= Tasks to perform =
**1.** In which area does the writer of the dining article work as a food critic?
**2.** Toward which things does the writer of the dining article not exhibit the brand of loyalty that a good restaurant can inspire? List them all.

= Passage to read =
· · · ·

The Year in Grub

Ten of 2005's most memorable dining experiences.

click to enlarge La Cachette - LISA MAURIELLO
LISA MAURIELLO
La Cachette

I'm a restaurant loyalist. For years I have been a regular at a handful of tried-and-true favorites where the server not only knows my preferences but can converse knowledgeably about the love life of the sommelier, the college prospects of the manager's daughter and the hostess' new baby. A good restaurant can inspire in me a brand of loyalty that I don't exhibit toward clothes, airlines, grocers or even hair salons. Therefore, one of the best aspects of my job is the mandate to try new places. In 2004, my first year as a food critic in Tampa Bay, I had the opportunity to move beyond my comfortable circle of eateries and learn exactly what this area's culinary scene has to offer. In some instances, I realized that my lifelong patronage was well deserved. In others, I discovered exciting new horizons.

· · · ·

= Data under study =
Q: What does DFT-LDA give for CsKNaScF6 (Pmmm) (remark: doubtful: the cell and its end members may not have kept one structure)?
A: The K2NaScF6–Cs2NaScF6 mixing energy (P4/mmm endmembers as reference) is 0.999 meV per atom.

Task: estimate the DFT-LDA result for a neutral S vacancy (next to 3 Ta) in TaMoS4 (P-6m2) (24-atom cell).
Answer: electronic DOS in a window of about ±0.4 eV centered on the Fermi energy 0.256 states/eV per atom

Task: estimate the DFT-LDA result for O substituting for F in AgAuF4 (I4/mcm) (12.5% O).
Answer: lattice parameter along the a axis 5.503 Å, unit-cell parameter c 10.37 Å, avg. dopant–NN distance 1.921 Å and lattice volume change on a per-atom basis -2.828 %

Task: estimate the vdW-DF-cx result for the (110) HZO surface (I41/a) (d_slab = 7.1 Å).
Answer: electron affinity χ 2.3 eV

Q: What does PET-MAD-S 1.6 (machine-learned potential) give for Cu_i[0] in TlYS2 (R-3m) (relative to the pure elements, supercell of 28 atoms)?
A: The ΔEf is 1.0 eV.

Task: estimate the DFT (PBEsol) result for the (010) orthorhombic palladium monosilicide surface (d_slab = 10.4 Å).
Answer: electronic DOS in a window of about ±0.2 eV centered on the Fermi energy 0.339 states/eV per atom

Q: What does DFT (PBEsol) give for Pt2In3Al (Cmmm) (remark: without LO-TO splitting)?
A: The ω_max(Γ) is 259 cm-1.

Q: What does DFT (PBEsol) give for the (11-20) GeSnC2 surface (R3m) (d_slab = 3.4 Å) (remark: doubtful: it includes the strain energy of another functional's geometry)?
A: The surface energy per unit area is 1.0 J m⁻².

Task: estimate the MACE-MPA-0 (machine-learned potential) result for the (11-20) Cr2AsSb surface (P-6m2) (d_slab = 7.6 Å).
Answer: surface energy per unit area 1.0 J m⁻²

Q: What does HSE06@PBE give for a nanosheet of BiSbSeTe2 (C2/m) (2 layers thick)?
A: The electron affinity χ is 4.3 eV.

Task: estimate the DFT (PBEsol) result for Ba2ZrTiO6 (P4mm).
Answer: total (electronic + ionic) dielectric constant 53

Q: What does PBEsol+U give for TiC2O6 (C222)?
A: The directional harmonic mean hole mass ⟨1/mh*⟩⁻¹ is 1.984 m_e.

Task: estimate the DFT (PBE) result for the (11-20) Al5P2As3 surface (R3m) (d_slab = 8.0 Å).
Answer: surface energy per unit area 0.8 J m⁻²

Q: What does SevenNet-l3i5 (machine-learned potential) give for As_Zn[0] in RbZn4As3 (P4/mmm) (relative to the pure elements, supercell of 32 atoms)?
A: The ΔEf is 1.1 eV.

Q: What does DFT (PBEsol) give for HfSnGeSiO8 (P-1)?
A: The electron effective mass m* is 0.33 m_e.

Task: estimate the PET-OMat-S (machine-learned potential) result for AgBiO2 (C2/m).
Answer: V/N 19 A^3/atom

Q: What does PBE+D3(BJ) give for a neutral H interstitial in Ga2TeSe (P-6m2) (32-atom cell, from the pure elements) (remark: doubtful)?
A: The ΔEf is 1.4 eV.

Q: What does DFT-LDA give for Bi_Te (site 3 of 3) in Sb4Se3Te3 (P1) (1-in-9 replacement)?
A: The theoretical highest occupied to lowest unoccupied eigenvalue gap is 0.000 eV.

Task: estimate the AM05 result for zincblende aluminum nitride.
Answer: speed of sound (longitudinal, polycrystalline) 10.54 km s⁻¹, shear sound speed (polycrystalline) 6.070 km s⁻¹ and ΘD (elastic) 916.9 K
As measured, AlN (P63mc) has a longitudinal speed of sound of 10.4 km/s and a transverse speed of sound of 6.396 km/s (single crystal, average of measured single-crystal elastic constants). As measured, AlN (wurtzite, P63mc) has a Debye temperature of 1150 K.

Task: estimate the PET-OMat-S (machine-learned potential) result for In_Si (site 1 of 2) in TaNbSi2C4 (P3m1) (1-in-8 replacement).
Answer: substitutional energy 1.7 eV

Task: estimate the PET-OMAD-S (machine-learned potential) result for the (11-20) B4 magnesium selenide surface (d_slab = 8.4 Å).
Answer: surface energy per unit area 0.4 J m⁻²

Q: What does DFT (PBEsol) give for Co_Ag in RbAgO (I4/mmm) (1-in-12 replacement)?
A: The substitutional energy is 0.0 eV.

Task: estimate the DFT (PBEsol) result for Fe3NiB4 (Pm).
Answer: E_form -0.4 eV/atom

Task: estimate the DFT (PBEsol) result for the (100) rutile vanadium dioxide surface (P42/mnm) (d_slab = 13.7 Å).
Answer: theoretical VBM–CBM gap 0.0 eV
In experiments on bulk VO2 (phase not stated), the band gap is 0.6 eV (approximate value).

· · · ·

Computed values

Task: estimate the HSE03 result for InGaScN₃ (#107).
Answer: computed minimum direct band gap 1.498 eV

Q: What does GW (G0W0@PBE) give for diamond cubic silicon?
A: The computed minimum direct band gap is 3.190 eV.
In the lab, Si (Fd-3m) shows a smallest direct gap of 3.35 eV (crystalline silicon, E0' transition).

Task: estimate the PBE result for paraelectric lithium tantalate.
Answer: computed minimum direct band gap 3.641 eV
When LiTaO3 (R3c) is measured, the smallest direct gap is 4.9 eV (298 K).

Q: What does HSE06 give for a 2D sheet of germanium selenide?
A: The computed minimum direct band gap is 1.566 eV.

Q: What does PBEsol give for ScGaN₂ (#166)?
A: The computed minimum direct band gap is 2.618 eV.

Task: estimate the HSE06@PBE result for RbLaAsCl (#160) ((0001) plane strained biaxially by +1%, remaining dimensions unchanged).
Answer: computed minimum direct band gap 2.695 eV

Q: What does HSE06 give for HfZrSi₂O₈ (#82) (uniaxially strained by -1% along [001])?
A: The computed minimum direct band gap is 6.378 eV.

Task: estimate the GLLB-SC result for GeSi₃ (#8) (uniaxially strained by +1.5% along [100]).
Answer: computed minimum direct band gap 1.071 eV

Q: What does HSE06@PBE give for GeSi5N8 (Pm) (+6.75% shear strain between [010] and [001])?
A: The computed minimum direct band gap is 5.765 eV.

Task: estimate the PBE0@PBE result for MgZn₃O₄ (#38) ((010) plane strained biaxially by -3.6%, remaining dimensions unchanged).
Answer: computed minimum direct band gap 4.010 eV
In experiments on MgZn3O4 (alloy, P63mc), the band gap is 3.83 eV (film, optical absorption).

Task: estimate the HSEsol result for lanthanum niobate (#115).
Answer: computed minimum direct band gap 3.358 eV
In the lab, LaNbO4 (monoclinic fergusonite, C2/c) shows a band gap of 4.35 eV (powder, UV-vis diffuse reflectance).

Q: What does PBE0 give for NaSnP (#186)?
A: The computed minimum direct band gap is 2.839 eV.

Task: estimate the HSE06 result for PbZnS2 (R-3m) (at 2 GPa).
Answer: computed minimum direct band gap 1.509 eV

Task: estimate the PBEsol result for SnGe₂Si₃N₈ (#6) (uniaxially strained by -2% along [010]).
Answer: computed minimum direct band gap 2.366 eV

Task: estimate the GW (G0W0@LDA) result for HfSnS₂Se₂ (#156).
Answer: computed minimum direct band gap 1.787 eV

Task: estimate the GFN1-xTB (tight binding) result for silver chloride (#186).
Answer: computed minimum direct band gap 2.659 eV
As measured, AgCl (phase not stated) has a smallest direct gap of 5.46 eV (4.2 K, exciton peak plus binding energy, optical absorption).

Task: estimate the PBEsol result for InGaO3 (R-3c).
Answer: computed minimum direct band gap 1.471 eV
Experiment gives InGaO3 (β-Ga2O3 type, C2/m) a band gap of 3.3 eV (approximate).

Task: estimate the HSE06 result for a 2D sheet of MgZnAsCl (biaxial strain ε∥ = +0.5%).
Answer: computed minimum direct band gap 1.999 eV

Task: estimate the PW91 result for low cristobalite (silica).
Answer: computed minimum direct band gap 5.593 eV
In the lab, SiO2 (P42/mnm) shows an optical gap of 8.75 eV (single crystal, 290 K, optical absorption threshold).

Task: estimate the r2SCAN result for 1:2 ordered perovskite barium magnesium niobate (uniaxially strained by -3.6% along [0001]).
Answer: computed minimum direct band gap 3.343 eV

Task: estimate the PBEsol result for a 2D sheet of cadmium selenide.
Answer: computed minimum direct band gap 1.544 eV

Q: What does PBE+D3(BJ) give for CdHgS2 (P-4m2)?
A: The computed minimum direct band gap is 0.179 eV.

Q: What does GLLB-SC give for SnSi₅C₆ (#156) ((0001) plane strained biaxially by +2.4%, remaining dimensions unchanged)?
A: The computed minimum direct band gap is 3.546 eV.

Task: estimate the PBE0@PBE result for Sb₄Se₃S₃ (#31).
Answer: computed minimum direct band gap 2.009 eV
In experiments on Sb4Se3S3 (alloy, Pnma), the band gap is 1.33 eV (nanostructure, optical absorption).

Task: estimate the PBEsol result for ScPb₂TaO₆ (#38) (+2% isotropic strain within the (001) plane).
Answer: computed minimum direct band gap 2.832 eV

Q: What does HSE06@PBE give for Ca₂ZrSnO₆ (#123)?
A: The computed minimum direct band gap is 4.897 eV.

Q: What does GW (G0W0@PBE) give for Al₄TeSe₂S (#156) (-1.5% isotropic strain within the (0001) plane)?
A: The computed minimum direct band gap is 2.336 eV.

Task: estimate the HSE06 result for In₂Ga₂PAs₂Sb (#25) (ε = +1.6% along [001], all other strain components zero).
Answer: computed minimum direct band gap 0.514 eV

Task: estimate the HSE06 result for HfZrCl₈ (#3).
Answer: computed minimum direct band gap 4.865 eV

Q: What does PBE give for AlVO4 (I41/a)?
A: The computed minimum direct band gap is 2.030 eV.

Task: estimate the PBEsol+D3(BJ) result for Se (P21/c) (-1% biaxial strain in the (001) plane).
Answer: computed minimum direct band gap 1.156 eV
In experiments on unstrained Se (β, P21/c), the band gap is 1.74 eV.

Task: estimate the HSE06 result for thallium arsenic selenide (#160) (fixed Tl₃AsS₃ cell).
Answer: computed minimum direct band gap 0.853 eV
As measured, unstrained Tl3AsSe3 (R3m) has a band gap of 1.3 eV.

· · · ·

= Responses by task =
**1.** Tampa Bay

**2.** Clothes, airlines, grocers and hair salons